This article is from the Australian Property Journal archive
DISGRUNTLED unitholders in mortgage funds managed by Gold Coast-based LM Investment Management are calling for Trilogy Funds Management to takeover as the responsible entity.
LM is the RE for the LM Wholesale First Mortgage Income Fund (wholesale fund), the LM Currency Protected Australian Income Fund (currency fund), both of which are “feeder funds” of the LM First Mortgage Income Fund, which is the main fund.
The wholesale fund and currency fund hold 20% and 24%, respectively, of the main fund, which, at 31 December 2011, had gross assets of $418 million. Other unitholders hold the remaining 56% in the fund.
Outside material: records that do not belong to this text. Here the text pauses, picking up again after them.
DFT results

rocksalt RbF [Fm$\bar{3}$m] / HSEsol+SOC / computed band gap 7.58 eV; vs experiment: band gap = 10.0 eV (cubic NaCl)
AlGa$_{2}$PAs$_{2}$ [P3m1], uniaxial strain ∥ [0001]: -2.4% / GLLB-SC / computed band gap 1.41 eV
TiCaO$_{3}$ [R3m] / DFT-r2SCAN / computed band gap 2.82 eV; vs experiment: TiCaO3 (Pnma): band gap = 3.5 eV (powder)
GaAl$_{5}$N$_{6}$ [P31m] / HSE06@PBE / computed band gap 5.13 eV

Calculated properties

r²SCAN+U+rVV10 run on orthorhombic TcMoCsO7 in Pnnm, no. 58, (301) slab finished: surface energy = 0.38 J/m²
r²SCAN run on orthorhombic Nb3PdKO9 in Pnc2, no. 30, (100) slab finished: surface energy = 0.81 J/m²
r²SCAN+rVV10 run on monoclinic Al5LiTe8 in C2, no. 5, (100) slab finished: surface energy = 0.45 J/m²
PBEsol run on monoclinic AlThLa5Ge5 in P21/m, no. 11, (23-1) slab finished: surface energy = 0.97 J/m²
r²SCAN run on tetragonal Pt2SmGe2 in P4/nmm, no. 129, (100) slab finished: surface energy = 1.14 J/m²
r²SCAN run on orthorhombic GaPt3Si5 in Imm2, no. 44, (031) slab finished: surface energy = 0.93 J/m²
r²SCAN run on Gd(CN2)F in Pnma, (101) surface finished: surface energy = 0.62 J/m²
r²SCAN+rVV10 run on orthorhombic ordered MgTe0.5S0.5 in Pna21, no. 33, (110) slab finished: surface energy = 0.55 J/m²
r²SCAN run on tetragonal Pt2Sm5Sb in I4/mcm, no. 140, (001) slab finished: surface energy = 0.76 J/m²
r²SCAN run on trigonal Sc2TeO6 in P321, no. 150, (10-11) slab (remark: may be polar) finished: surface energy = 1.35 J/m²
RPBE run on Pt3Te8 in R-3, (02-21) surface (remark: perhaps lowered by a distortion) finished: surface energy = 0.14 J/m²
PBEsol run on orthorhombic ZnV2N in Cmcm, no. 63, (150) slab finished: surface energy = 1.97 J/m²
r²SCAN run on orthorhombic PtHo3 in Pnma, no. 62, (021) slab finished: surface energy = 1.16 J/m²
r²SCAN+rVV10 run on tetragonal ordered Sn0.5Ge0.5Se2 in I-4, no. 82, (101) slab finished: surface energy = 0.50 J/m²
r²SCAN+rVV10 run on TiBe3 in R-3m, (10-11) surface finished: surface energy = 2.87 J/m²
r²SCAN run on monoclinic SnBeZnGeN4 in Pc, no. 7, (010) slab finished: surface energy = 1.72 J/m²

DFT results

* Ag2CdSiSe2Te2 in Fmm2, (110) surface, 15.1 Å film: HISS VBM depth below vacuum 6.03 eV
* monoclinic ordered Sc₀.₂In₀.₈N(010) surface in Cm, film thickness 3.5 Å: DFT-HSE06 VBM depth below vacuum 5.23 eV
Calculated properties

crystal & symmetry & case & method & mean atomic volume [Å³ per atom] \\
\hline
Zn2SeTe & R3m & -1% uniaxial strain along [0001] & Stillinger-Weber (force field) & 25.5 \\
Computed values

IrCoY2H12(10-14) [R-3m, No. 166], no spin by r2SCAN => specific surface energy 0.38 J/m²
Be4CuO4F [P3m1, No. 156] by r2SCAN+U => modulus of rigidity (G) 109 GPa, Young's modulus E 276 GPa
OsS2 (osmium(IV) sulfide) [Pnnm, No. 58], (210) surface by r2SCAN (remark: may be polar) => specific surface energy 1.62 J/m²
SrAl2O4 [C2] by HSE06 => calculated minimum direct band gap 6.05 eV [experiment: SrAl2O4 (P21): optical gap = 6.5 eV (onset of fundamental absorption in VUV spectra)]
{"compound": "W₃Fe₅", "space_group": "P4/mmm", "system": "P = 4.5 GPa", "method": "DFT (PBEsol)", "volume [Å³/atom]": 12.4}
{"compound": "B3 magnesium selenide", "system": "+3% (110) biaxial strain, out-of-plane dimension fixed", "method": "HSE06+BSE", "refractive index at 589 nm with excitons": 2.491, "lab value": "unstrained MgSe (phase not stated): refractive index = 2.44 (at 589 nm)"}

Trilogy Group chairman Rodger Bacon said the company was initially approached by a significant group of investors, mostly from New Zealand, to call meetings to vote on a change of the funds’ RE.
“Following this overseas initiative, two Australian institutions joined forces to support calling these meetings. All these investors want LM out; they want openness, a simple, professional wind-down of the funds and return of their capital,” Bacon said.
Bacon said Trilogy is well placed to bring about the RE change with institutional investors holding more than 48% of the units in the Wholesale Fund supporting resolutions to remove LM as the RE.
The meetings to vote on the proposal will be held on 1 November in Sydney.
He says Trilogy’s proposal to unitholders is straightforward.
“What we suggest is an orderly wind-down (but no fire sale) of the main fund’s assets and then capital distributions to investors.
“It is easy to understand why unitholders have become so embittered with LM. The main fund has been frozen for close to three years, the value of its units has fallen from $1 to $0.73, and 89% of the loans are in default,” he continued.
“There has been no update of the asset position (RG45) for more than a year – a clear breach of ASIC regulations.
“At the same time LM has taken out an extraordinary level of fees. In 2011 alone this amounted to 2.5% of funds under management in the main fund and over 2.4% in each of the two other funds (that is almost 5% in total for each feeder fund). Trilogy has committed to a fee of 1.5% a year of the main fund and ultimately nil fees for the feeder funds,” Bacon concluded.